Too much choice?

Only one of these size will survive…



A lot has been written about the many decisions we make in our lives, and the idea of too much choice. A few years ago I read the book, The Paradox of Choice, by Barry Schwartz. He explores the idea that although we would think that having lots of choices would be a good thing, it actually fries our brains. The brain tires of having to make the constant decisions, and begins to shut down. At first, the brain is as bright and perky as an energetic preschooler, but after having to decide breakfast, what to wear, which route to take to avoid the accident, and then all the work decisions… by the end of the day the brain is as exhausted as that preschooler’s mother at 5:00 pm. “Whatever,” the brain says, “I don’t care anymore.” This whole idea of too much choice has given birth to voluntary simplicity movements and ideas of non-consumption.

I completely agree with this idea. One way I simplify is to make choices by colour. I prefer bright, true shades, the kind you see in my paintings. To the despair of my technophile son, my cellphone was chosen because it came in this great turquoise colour. My camera is hot pink. My car is cherry red. And this works for me because I’m happy each time I use the item, its colour cheers me up.

Yet when it comes to my paintings, I have to admit I do a lot of experimentation. And one way I’ve experimented has been size. I created smaller sizes to make more affordable work for certain shows and events.  But because a lot of my work is dense and layered, I feel that detail doesn’t work on a small scale and I usually work as large as I can. Currently that size is limited by what fits in my cherry red car, so what I’ve done lately is to work on diptychs. The work is larger in total, but more portable.

When life hands you a bunch of 36″ square panels, make a diptych.
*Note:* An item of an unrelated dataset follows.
{"formula": "orthorhombic intermetallic Pd3Au4Al4", "sg": "Immm", "xc": "ML-DFT (r2SCAN)", "reflectivity at 633 nm [%]": 62}
{"formula": "rhombohedral intermetallic Sr2GaZn", "sg": "R3m", "xc": "ML-r2SCAN+rVV10", "reflectivity at 633 nm [%]": 63}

But I feel many sizes are actually confusing for people who come to my studio. They say they love the work but they can’t make up their mind. The second year I displayed my resin art in the Culture Crawl, I had only two sizes and eight paintings and they sold out. The only decision that had to be made was: Which one do I like best? These days I can hardly keep track of all the prices and sizes. So in order to simplify things, I’m going to cut down on the number of sizes of panels that I work on. I currently have 16 different sizes and in the upcoming year, I’ll cut that down to six. I’m looking forward to having fewer decisions in my art. It’s important to really get to know a size or shape and be able to explore all the compositional possibilities. Limits are what fuels creativity. I enjoy playing with small panels, but my main practice is creating the large pieces. Years ago, I made a philosophical decision that I wanted my artwork to have impact when it was displayed, and size is a part of that.

Phew, having made that decision, my brain feels better already.